··· DOCUMENT SECTION

On Mon, May 17, 2021 at 9:32 AM Ian Kent <raven@themaw.net> wrote:
>
> On Fri, 2021-05-14 at 10:34 +0800, Fox Chen wrote:
> > On Fri, May 14, 2021 at 9:34 AM Ian Kent <raven@themaw.net> wrote:
> > >
> > > On Thu, 2021-05-13 at 23:37 +0800, Fox Chen wrote:
> > > > Hi Ian
> > > >
> > > > On Thu, May 13, 2021 at 10:10 PM Ian Kent <raven@themaw.net>
> > > > wrote:
> > > > >
> > > > > On Wed, 2021-05-12 at 16:54 +0800, Fox Chen wrote:
> > > > > > On Wed, May 12, 2021 at 4:47 PM Fox Chen
> > > > > > <foxhlchen@gmail.com>
> > > > > > wrote:
> > > > > > >
> > > > > > > Hi,
> > > > > > >
> > > > > > > I ran it on my benchmark (
> > > > > > > https://github.com/foxhlchen/sysfs_benchmark).
> > > > > > >
> > > > > > > machine: aws c5 (Intel Xeon with 96 logical cores)
> > > > > > > kernel: v5.12
> > > > > > > benchmark: create 96 threads and bind them to each core
> > > > > > > then
> > > > > > > run
> > > > > > > open+read+close on a sysfs file simultaneously for 1000
> > > > > > > times.
> > > > > > > result:
> > > > > > > Without the patchset, an open+read+close operation takes
> > > > > > > 550-
> > > > > > > 570
> > > > > > > us,
> > > > > > > perf shows significant time(>40%) spending on mutex_lock.
> > > > > > > After applying it, it takes 410-440 us for that operation
> > > > > > > and
> > > > > > > perf
> > > > > > > shows only ~4% time on mutex_lock.
> > > > > > >
> > > > > > > It's weird, I don't see a huge performance boost compared
> > > > > > > to
> > > > > > > v2,
> > > > > > > even
> > > > > >
> > > > > > I meant I don't see a huge performance boost here and it's
> > > > > > way
> > > > > > worse
> > > > > > than v2.
> > > > > > IIRC, for v2 fastest one only takes 40us
> > > > >
> > > > > Thanks Fox,
> > > > >
> > > > > I'll have a look at those reports but this is puzzling.
> > > > >
> > > > > Perhaps the added overhead of the check if an update is
> > > > > needed is taking more than expected and more than just
> > > > > taking the lock and being done with it. Then there's
> > > > > the v2 series ... I'll see if I can dig out your reports
> > > > > on those too.
> > > >
> > > > Apologies, I was mistaken, it's compared to V3, not V2.  The
> > > > previous
> > > > benchmark report is here.
> > > > https://lore.kernel.org/linux-fsdevel/CAC2o3DKNc=sL2n8291Dpiyb0bRHaX=nd33ogvO_LkJqpBj-YmA@mail.gmail.com/
> > >
> > > Are all these tests using a single file name in the open/read/close
> > > loop?

······

EXERCISE OBJECTIVE: The email thread about the sysfs benchmark contains several attribution lines that begin with "On" and end with "wrote:". List the date and time given in each one, along with the name of the person quoted, in the order they appear.

··· DATA SHOWN

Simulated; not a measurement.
{"formula": "Ag5Zn2Ga2", "space_group": "P-1", "property": "electric field gradients and quadrupole couplings", "method": {"name": "r²SCAN", "program": "dft", "known_error": "In our tests on 74 crystals, 83 quadrupole couplings of various elements lay typically 10% from the measured ones, and within 25% four times in five, though small ones can be far off."}, "notes": ["The gradients are for atoms at rest. Vzz is the tensor's principal value of largest size. A coupling is the size of eQVzz/h, for the isotope's tabulated quadrupole moment Q (Stone, IAEA, INDC(NDS)-0833, 2021). A site's number counts its element's sites in the structure's order."], "caution": "Some of these results are doubtful; see the notes after them.", "structure": {"cell": {"a": 4.845, "b": 4.894, "c": 6.616, "alpha": 82.35, "beta": 74.69, "gamma": 78.01}, "sites": [["Ag", "1a", 0, 0, 0], ["Ag", "2i", 0.3191, 0.6758, 0.6602], ["Ag", "2i", 0.4293, 0.8943, 0.2295], ["Zn", "2i", 0.1167, 0.2306, 0.5578], ["Ga", "2i", 0.2255, 0.4459, 0.1158]], "relaxed_in": "r²SCAN", "starting_structure": "a calculated one from the Alexandria database"}, "values": {"sites": {"Ag1": {"Vzz_1e21_V_per_m2": 1.52, "asymmetry": 0.85}, "Ag2": {"Vzz_1e21_V_per_m2": -2.4, "asymmetry": 0.45}, "Ag3": {"Vzz_1e21_V_per_m2": 2.41, "asymmetry": 0.35}, "Zn": {"Vzz_1e21_V_per_m2": 1.21, "asymmetry": 0.35, "isotope": "67Zn", "quadrupole_coupling_size_MHz": 3.56, "highest_NQR_line_MHz": 1.04}, "Ga": {"Vzz_1e21_V_per_m2": -2.84, "asymmetry": 0.29, "Vzz_axis": "at 26° to its shortest bond (to Ag)", "isotope": "69Ga", "quadrupole_coupling_size_MHz": 11.8, "highest_NQR_line_MHz": 5.96}}}, "ground_state": {"method": "r²SCAN", "program": "dft", "energy_above_hull_meV_per_atom": 56, "magnetic_order": "none"}, "notes_on_the_results": {"notes": ["By Löwdin's projections, Ga's p orbital along the axis of Vzz holds 0.98 electrons, and the two across it 0.87 each on average. These counts move charge from anions to cations, so they compare only between sites with like neighbours, and to about 0.03 electron. In our tests an imbalance of under 0.2 electron followed the gradient poorly.", "At Ag1, Ag2, Ag3 and Zn, a coarser mesh of k-points may change the gradient by up to a quarter, or by 0.04 × 10²¹ V/m² where it is small.", "Where the asymmetry is near 1, Vzz's sign and axis say little."]}, "run_times": {"this_property": ["r²SCAN single point with electric field gradients, 2 runs (9 atoms): 41 s (1,352 k-points) and 88 s (2,856 k-points) on 16 vCPUs (AMD EPYC).", "r²SCAN single point (9 atoms, 600 k-points): 30 s on 16 vCPUs (AMD EPYC).", "Together these used 42 vCPU-minutes."]}}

······

WRITTEN SOLUTION:
- Mon, May 17, 2021 at 9:32 AM: Ian Kent
- Fri, 2021-05-14 at 10:34 +0800: Fox Chen
- Fri, May 14, 2021 at 9:34 AM: Ian Kent
- Thu, 2021-05-13 at 23:37 +0800: Fox Chen
- Thu, May 13, 2021 at 10:10 PM: Ian Kent
- Wed, 2021-05-12 at 16:54 +0800: Fox Chen
- Wed, May 12, 2021 at 4:47 PM: Fox Chen